What kind of things? Like the affordability of eating a high quality diet – her presumption was that it was expensive and when I said my experience was that good nutrition wasn’t precluded by a modest income, there wasn’t any question about how to accomplish that. It would have been better, I sensed, if I emphatically agreed that it was outrageously expensive to eat well. But I don’t think it serves people well to believe that it’s unrealistic financially for the average person to eat nutritiously – most people will just give up and feel nothing they do will make a difference when told they have to spend money they don’t have.
Then when she asked what foods we ate organically, I told her that our raw milk from grass-fed cows and free range eggs aren’t legally able to be labeled organic, but are what well-known grass farmer Joel Salatin has called ‘beyond organic’. But the only follow up to that was to ask if I buy organic milk from the store – no inquiry into what ‘beyond organic’ means, or what the benefits of eating animals raised in this way are, or to ask how to find local sources of free range eggs.
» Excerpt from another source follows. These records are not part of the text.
PtRhCo$_2$ (P4/mmm, tetragonal) | DFT-r2SCAN | maximum magnetic moment on an individual atom 2.22 Bohr magnetons | saturation magnetization 1.22 T | absolute DOS spin polarization at E$_F$ 55 % | min(E$_{non}$-FM) − E$_{FM}$ 52 meV per magnetic atom
TcNiZnO$_4$ (Imm2, orthorhombic) | r²SCAN+U | maximum magnetic moment on an individual atom 1.66 Bohr magnetons | saturation magnetization 0.00 T | min(E$_{non}$-FM) − E$_{FM}$ -79 meV per magnetic atom
Fe$_2$BaO$_4$ (I422, tetragonal) | DFT-PBE | maximum magnetic moment on an individual atom 3.05 Bohr magnetons | saturation magnetization 0.00 T | min(E$_{non}$-FM) − E$_{FM}$ -530 meV per magnetic atom; vs observed: Fe2BaO4 (Cmc21): ordered moment 4.58 μB (for Fe)
Pt$_2$Ni$_2$FeTh (Cm, monoclinic) | DFT-r2SCAN | maximum magnetic moment on an individual atom 3.10 Bohr magnetons | saturation magnetization 0.48 T | absolute DOS spin polarization at E$_F$ 51 % | min(E$_{non}$-FM) − E$_{FM}$ 27 meV per magnetic atom
Os$_2$Re$_2$EuB$_4$ (P$\bar{4}$, tetragonal) | DFT-r2SCAN | maximum magnetic moment on an individual atom 6.62 Bohr magnetons | saturation magnetization 0.70 T | absolute DOS spin polarization at E$_F$ 23 % | min(E$_{non}$-FM) − E$_{FM}$ 2 meV per magnetic atom
CrRbO$_2$ (R$\bar{3}$m, rhombohedral) | DFT-r2SCAN (remark: the magnetic order is undecided) | maximum magnetic moment on an individual atom 2.51 Bohr magnetons | saturation magnetization 0.67 T | min(E$_{non}$-FM) − E$_{FM}$ -0.3 meV per magnetic atom
Ni$_8$Cs$_9$O$_{17}$ (P$\bar{1}$, triclinic) | DFT-r2SCAN (remark: the magnetic order is undecided) | maximum magnetic moment on an individual atom 0.97 Bohr magnetons | saturation magnetization 0.08 T | min(E$_{non}$-FM) − E$_{FM}$ 0.0 meV per magnetic atom
CmIrAl (Pnma) | DFT-r2SCAN | maximum magnetic moment on an individual atom 6.78 Bohr magnetons | saturation magnetization 0.00 T | absolute DOS spin polarization at E$_F$ 0.0 % | min(E$_{non}$-FM) − E$_{FM}$ -10 meV per magnetic atom
MoSi2-type Al$_2$Fe (I4/mmm, tetragonal) | DFT-r2SCAN | maximum magnetic moment on an individual atom 0.91 Bohr magnetons | saturation magnetization 0.00 T | absolute DOS spin polarization at E$_F$ 0.0 % | min(E$_{non}$-FM) − E$_{FM}$ -17 meV per magnetic atom
VTi$_3$S$_4$ (P$\bar{3}$m1, trigonal) | r²SCAN+D4 | maximum magnetic moment on an individual atom 2.01 Bohr magnetons | saturation magnetization 0.00 T | absolute DOS spin polarization at E$_F$ 0.0 % | min(E$_{non}$-FM) − E$_{FM}$ -85 meV per magnetic atom
C15 Fe$_2$Zr (Fd$\bar{3}$m, cubic) | DFT-r2SCAN | maximum magnetic moment on an individual atom 2.51 Bohr magnetons | saturation magnetization 0.93 T | absolute DOS spin polarization at E$_F$ 11 % | min(E$_{non}$-FM) − E$_{FM}$ 101 meV per magnetic atom; vs observed: ordered moment 2.11 μB (single crystal, for Fe, 4.2 K, polarized and unpolarized neutron diffraction), saturation moment per atom 1.047 μB (4.2 K, saturation magnetization)
FeAlO$_4$H$_2$ (Pm, monoclinic) | DFT-r2SCAN | maximum magnetic moment on an individual atom 3.83 Bohr magnetons | saturation magnetization 0.00 T | min(E$_{non}$-FM) − E$_{FM}$ -42 meV per magnetic atom
InCoSr$_2$O$_5$ (Ima2, orthorhombic) | DFT-r2SCAN (remark: the magnetic order is undecided) | maximum magnetic moment on an individual atom 2.35 Bohr magnetons | saturation magnetization 0.29 T | absolute DOS spin polarization at E$_F$ 58 % | min(E$_{non}$-FM) − E$_{FM}$ 2 meV per magnetic atom
SnCoZr (P$\bar{6}$2m, hexagonal) | DFT-r2SCAN | maximum magnetic moment on an individual atom 1.33 Bohr magnetons | saturation magnetization 0.00 T | absolute DOS spin polarization at E$_F$ 0.0 % | min(E$_{non}$-FM) − E$_{FM}$ -90 meV per magnetic atom
PtFeO$_4$ (Cmmm, orthorhombic) | DFT-r2SCAN | maximum magnetic moment on an individual atom 3.58 Bohr magnetons | saturation magnetization 0.00 T | absolute DOS spin polarization at E$_F$ 0.0 % | min(E$_{non}$-FM) − E$_{FM}$ -19 meV per magnetic atom
MnSr$_4$O$_5$ (P2$_1$/m, monoclinic) | DFT-r2SCAN | maximum magnetic moment on an individual atom 3.86 Bohr magnetons | saturation magnetization 0.00 T | min(E$_{non}$-FM) − E$_{FM}$ -103 meV per magnetic atom
NiBa$_3$O$_5$ (I4/mcm, tetragonal) | r²SCAN+rVV10 (remark: the magnetic order is undecided) | maximum magnetic moment on an individual atom 1.93 Bohr magnetons | saturation magnetization 0.31 T | absolute DOS spin polarization at E$_F$ 100 % | min(E$_{non}$-FM) − E$_{FM}$ 2 meV per magnetic atom
RhF$_6$ (Im$\bar{3}$m, cubic) | DFT-r2SCAN | maximum magnetic moment on an individual atom 1.34 Bohr magnetons | saturation magnetization 0.00 T | min(E$_{non}$-FM) − E$_{FM}$ -1 meV per magnetic atom
LiAgFe4O8 (R3m) | DFT-r2SCAN | maximum magnetic moment on an individual atom 3.86 Bohr magnetons | saturation magnetization 0.92 T | absolute DOS spin polarization at E$_F$ 29 % | min(E$_{non}$-FM) − E$_{FM}$ -173 meV per magnetic atom
FeNa$_2$F$_4$ (Pbam, orthorhombic) | r²SCAN+U (remark: the magnetic order is undecided) | maximum magnetic moment on an individual atom 3.44 Bohr magnetons | saturation magnetization 0.54 T | min(E$_{non}$-FM) − E$_{FM}$ 0.0 meV per magnetic atom
Fe$_2$BiAcO$_6$ (R3, rhombohedral) | r²SCAN+rVV10 | maximum magnetic moment on an individual atom 3.78 Bohr magnetons | saturation magnetization 0.00 T | min(E$_{non}$-FM) − E$_{FM}$ -325 meV per magnetic atom
EuCeN$_2$ (P4/mmm, tetragonal) | DFT-r2SCAN | maximum magnetic moment on an individual atom 6.34 Bohr magnetons | saturation magnetization 1.25 T | absolute DOS spin polarization at E$_F$ 91 % | min(E$_{non}$-FM) − E$_{FM}$ 41 meV per magnetic atom
rocksalt MnN (Fm$\bar{3}$m, cubic) | r²SCAN+rVV10 | maximum magnetic moment on an individual atom 3.28 Bohr magnetons | saturation magnetization 0.00 T | absolute DOS spin polarization at E$_F$ 0.0 % | min(E$_{non}$-FM) − E$_{FM}$ -122.4 meV per magnetic atom; vs observed: MnN (θ, tetragonally distorted rocksalt, I4/mmm): ordered moment 3.3 μB (for Mn, 298 K, neutron powder diffraction)
Fe$_{11}$CaO$_{16}$ (P1, triclinic) | r²SCAN+U | maximum magnetic moment on an individual atom 3.95 Bohr magnetons | saturation magnetization 0.82 T | min(E$_{non}$-FM) − E$_{FM}$ -158 meV per magnetic atom
Os$_2$TiZnSr$_4$O$_{12}$ (P$\bar{1}$, triclinic) | r²SCAN+U | maximum magnetic moment on an individual atom 1.24 Bohr magnetons | saturation magnetization 0.00 T | min(E$_{non}$-FM) − E$_{FM}$ -77 meV per magnetic atom
Ti$_2$RbHTe$_2$ (P4/mmm, tetragonal) | r²SCAN+rVV10 | maximum magnetic moment on an individual atom 0.08 Bohr magnetons | saturation magnetization 0.02 T | absolute DOS spin polarization at E$_F$ 14 %
AlMgTh (P$\bar{6}$2m, hexagonal) | DFT-r2SCAN (remark: the magnetic order is undecided) | maximum magnetic moment on an individual atom 0.05 Bohr magnetons | saturation magnetization 0.02 T | absolute DOS spin polarization at E$_F$ 1 % | min(E$_{non}$-FM) − E$_{FM}$ 0.5 meV per magnetic atom
OsFeMnNaO$_6$ (R3, rhombohedral) | DFT-r2SCAN | maximum magnetic moment on an individual atom 3.72 Bohr magnetons | saturation magnetization 0.67 T | absolute DOS spin polarization at E$_F$ 100 % | min(E$_{non}$-FM) − E$_{FM}$ 13 meV per magnetic atom
CrAgLiF$_6$ (C2/c, monoclinic) | r²SCAN+U (remark: the magnetic order is undecided) | maximum magnetic moment on an individual atom 2.20 Bohr magnetons | saturation magnetization 0.22 T | min(E$_{non}$-FM) − E$_{FM}$ 0.0 meV per magnetic atom
Co$_5$Fe$_9$Gd$_4$ (R$\bar{3}$m, rhombohedral) | DFT-r2SCAN | maximum magnetic moment on an individual atom 7.51 Bohr magnetons | saturation magnetization 0.00 T | absolute DOS spin polarization at E$_F$ 43 % | min(E$_{non}$-FM) − E$_{FM}$ -122 meV per magnetic atom
Co$_2$Sr$_2$O$_5$ (Pmmm, orthorhombic) | DFT-r2SCAN | maximum magnetic moment on an individual atom 2.57 Bohr magnetons | min(E$_{non}$-FM) − E$_{FM}$ -273 meV per magnetic atom; vs observed: SrCoO2.5 (Ima2): ordered moment 3.12 μB (for Co, give or take 0.13, the larger of two, on the octahedral site, at 10 K, by neutron diffraction, on a powder)
Fe$_2$O$_3$ (P3$_1$21, trigonal) | r²SCAN+U | maximum magnetic moment on an individual atom 3.64 Bohr magnetons | saturation magnetization 0.00 T | min(E$_{non}$-FM) − E$_{FM}$ -301 meV per magnetic atom; vs observed: Fe2O3 (maghemite): saturation magnetisation 0.52 T; Fe2O3 (α, R-3c): ordered moment 4.9 μB (for Fe, 4.2 K)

When the gas-phase reaction In(NMe2)2(OH) → In(NMe2)2 + OH is calculated with a collision-limit estimate on CCSD(T)//PBE0-D3(BJ) (remark: not checked against measurements; the program warned about an electronic state), the log10 of the upper limit to the high-pressure-limit rate constant (s⁻¹) at 200 °C is -22.3, the log10 of the upper limit to the high-pressure-limit rate constant (s⁻¹) at 300 °C is -15.3 and the log10 of the upper limit to the high-pressure-limit rate constant (s⁻¹) at 400 °C is -10.4. We ran a collision-limit estimate on CCSD(T)//PBE0-D3(BJ) on the gas-phase reaction TeHI → TeH + I (remark: not checked against measurements; spin-orbit coupling is treated only roughly) and found that its log10 of the upper limit to the high-pressure-limit rate constant (s⁻¹) at 200 °C is -1.9, its log10 of the upper limit to the high-pressure-limit rate constant (s⁻¹) at 300 °C is 1.0 and its log10 of the upper limit to the high-pressure-limit rate constant (s⁻¹) at 400 °C is 3.1. When the gas-phase reaction WF4Cl2 → WF3Cl2 + F is calculated with a collision-limit estimate on r2SCAN-D4//PBE0-D3(BJ) (remark: not checked against measurements), the log10 of the upper limit to the high-pressure-limit rate constant (s⁻¹) at 200 °C is -32.1, the log10 of the upper limit to the high-pressure-limit rate constant (s⁻¹) at 300 °C is -23.3 and the log10 of the upper limit to the high-pressure-limit rate constant (s⁻¹) at 400 °C is -17.1. We ran a collision-limit estimate on ωB97M(2)//PBE0-D3(BJ) on the gas-phase reaction Cu(hfac)(CNMe) → Cu(hfac) + CNMe (CNMe: methyl isocyanide, hfac: hexafluoroacetylacetonato) (remark: not checked against measurements) and found that its log10 of the upper limit to the high-pressure-limit rate constant (s⁻¹) at 200 °C is -6.2, its log10 of the upper limit to the high-pressure-limit rate constant (s⁻¹) at 300 °C is -2.1 and its log10 of the upper limit to the high-pressure-limit rate constant (s⁻¹) at 400 °C is 0.7.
Simulation summary

FePd (space group R-3m) (opposite spins on successive (11-20) layers) was studied in r²SCAN, where its magnetic moment equals 0.0 μB/atom. Experiment gives Fe0.5Pd0.5 (alloy, Fm-3m) a saturation moment per atom of 1.586 μB. Within r2SCAN+rVV10, FeMn (space group Pm-3m) is found to have a magnetic moment of 1.5 μB/atom. Li3CrS4 (space group P-43m) was studied in HSEsol, where its magnetic moment equals 0.1 μB/atom. HfTiFe2H2 (space group Amm2) was studied in PBE+rVV10L, where its magnetic moment equals 0.1 μB/atom. Fe2CoPdNi4 (space group Pmmm) (-0.75% [010] uniaxial strain) was studied in PBEsol, where its magnetic moment equals 1.3 μB/atom. Ru3Ir2Co (space group P-3m1) was studied in PW91, where its magnetic moment equals 0.2 μB/atom. Within PBE, MnFe2Ni9 (space group P4/mmm) (biaxial ε∥ = +3%, (110) plane) is found to have a magnetic moment of 1.2 μB/atom. Fe5Co4Ni (space group P4/mmm) was studied in LDA, where its magnetic moment equals 2.0 μB/atom. When Fe5Co4Ni (alloy, Im-3m) is measured, the saturation moment per atom is 2.126 μB (300 K, VSM saturation at room temperature). Within LDA, tolbachite (CuCl2) (space group C2/m) is found to have a magnetic moment of 0.0 μB/atom. Within PBEsol, Ba2MnVO6 (space group Pmm2) (biaxial ε∥ = +3%, (001) plane) is found to have a magnetic moment of 0.4 μB/atom. Mn2AgAl (space group P4/mmm) (opposite spins on successive (100) layers) was studied in PBEsol, where its magnetic moment equals 0.0 μB/atom. FeCoPdNi (space group Pmmm) was studied in LAK, where its magnetic moment equals 1.5 μB/atom. As measured, FeCoPdNi (alloy, Fm-3m) has a saturation moment per atom of 1.453 μB (50 K, isothermal magnetization). Within PBE+U, ScV2F11 (space group I4/mcm) is found to have a magnetic moment of 0.1 μB/atom. LuRhCo (space group Imma) (biaxial ε∥ = +3%, (001) plane) was studied in r²SCAN, where its magnetic moment equals 0.6 μB/atom. Within WC, MnCoB2 (space group Pmn2_1) (+2.4% [001] uniaxial strain) is found to have a magnetic moment of 0.5 μB/atom. Experimentally, unstrained Co0.5Mn0.5B (alloy, Pnma) has a saturation moment per atom of 0.4245 μB (VSM). NiAl (space group P-6m2) (using the AgAl cell parameters) was studied in r²SCAN, where its magnetic moment equals 0.0 μB/atom. B2 HgMn (-0.5% [001] uniaxial strain) was studied in PBEsol, where its magnetic moment equals 0.0 μB/atom. C15 Be2Ti (9 GPa) was studied in RPBE, where its magnetic moment equals 0.4 μB/atom. Within PBEsol, MnSnO3 (space group R3c) (biaxial ε∥ = -3%, (0001) plane) is found to have a magnetic moment of 0.0 μB/atom. Hf2ZrVTe8 (space group P-3m1) was studied in PBE+D3(BJ), where its magnetic moment equals 0.1 μB/atom. Within WC, L12 Ni3Fe (space group Pm-3m) is found to have a magnetic moment of 1.2 μB/atom. Experimentally, it has a saturation moment per atom of 1.183 μB (magnetic induction). spinel CuCr2Se4 (+0.8% [001] uniaxial strain) was studied in PBE, where its magnetic moment equals 0.7 μB/atom. In experiments on unstrained CuCr2Se4 (normal spinel, Fd-3m), the saturation moment per atom is 0.706 μB. Within SCAN, Sr2RuTaO6 (space group P4/mmm) (biaxial ε∥ = +1.6%, (001) plane) is found to have a magnetic moment of 0.1 μB/atom. W2Mn3Si (space group P6_3/mmc) (-3.6% [0001] uniaxial strain) was studied in AM05, where its magnetic moment equals 0.6 μB/atom.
Calculated properties

Q: What does MACE-MPA-0 (machine-learned potential) give for trigonal ordered Sn<sub>0.5</sub>Ge<sub>0.25</sub>Si<sub>0.25</sub>O<sub>2</sub> in P3m1?
A: The formation energy is -1.7 eV/atom.

Task: estimate the SevenNet-l3i5+D3(BJ) (machine-learned potential) result for triclinic ordered ZnSn<sub>0.25</sub>Ge<sub>0.25</sub>Si<sub>0.5</sub>N<sub>2</sub> in P1 (-2% strain applied along the [100] axis).
Answer: energy relative to the unstrained cell 4.075 meV/atom and uniaxial stress, positive in tension -5.648 GPa

Experimentally, unstrained K2CO3 (P21/c) has a volume of 15.71 Å³/atom (diffraction).
Task: estimate the SevenNet-0 (machine-learned potential) result for beta-K2CO3 in C2/c (+1% uniaxial strain along [010]).
Answer: volume 16 Å³/atom

In experiments on Ni0.75Pd0.25 (alloy, Fm-3m), the saturation moment per atom is 0.59 μB.
Q: What does PBE give for orthorhombic Ni<sub>3</sub>Pd in Pmm2?
A: The magnetic moment is 0.6 μB/atom.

This is part of what is annoying about the organic focus – people ignore the quality of what they’re eating and assume it’s good for them because it’s organic. Many, many organic foods are processed and raised in virtually the same way as non-organic, except that pesticides aren’t used (though apparently the letter of the law may allow for some pesticides, and organics grown overseas aren’t restricted by US laws). Though I prefer to buy organic when it works for my budget, I’m simply not willing to pay significantly more for what doesn’t show me to be much more value. Foods don’t automatically become good for you because it’s organic; foods that aren’t high quality to begin with are just less bad for you.
Even though I try to eat animal products from animals that are treated humanely, I don’t like when food is turned into a moral or religious issue, and never approach nutrition from that perspective. I dislike when dogma becomes part of the discussion, though I obviously am aware of the broader societal applications of making certain food choices. The ethical treatment of people is much more important to me than the ethical treatment of animals, and far too many people in the ‘ethical treatment of animal’ camp don’t seem to have much compassion for people.
An example is the story I remember hearing on the radio in Seattle of three masked men who beat someone over the head with a baseball bat until he was unconscious – because he worked in a laboratory where animals were used for testing. I would bet the irony of their concern for animals leading to this horrific action isn’t lost on the average person. More recently Lierre Keith, author of The Vegetarian Myth, was pied in the face with a pie laced with cayenne pepper when she was giving a talk – ironically, she was talking about the evils of factory farming when she was attacked. I therefore keep myself separate from that entire movement which has been coopted by radical elements that are frankly, seriously imbalanced.
So when asked if I felt it was especially important from a religious perspective to eat organic and local on Rosh Hashana more than any other time, I’m sure I gave the ‘wrong’ answer. I responded that I don’t think it’s more important to care more about the quality of your food on the Jewish New Year than any other time, and that everyone should eat the best quality diet he is able to afford that fits with his needs.
Other than giving her details about locally sourced beef, I don’t think I was of much help to her. So I won’t expect to see my name anytime soon in the paper on this topic!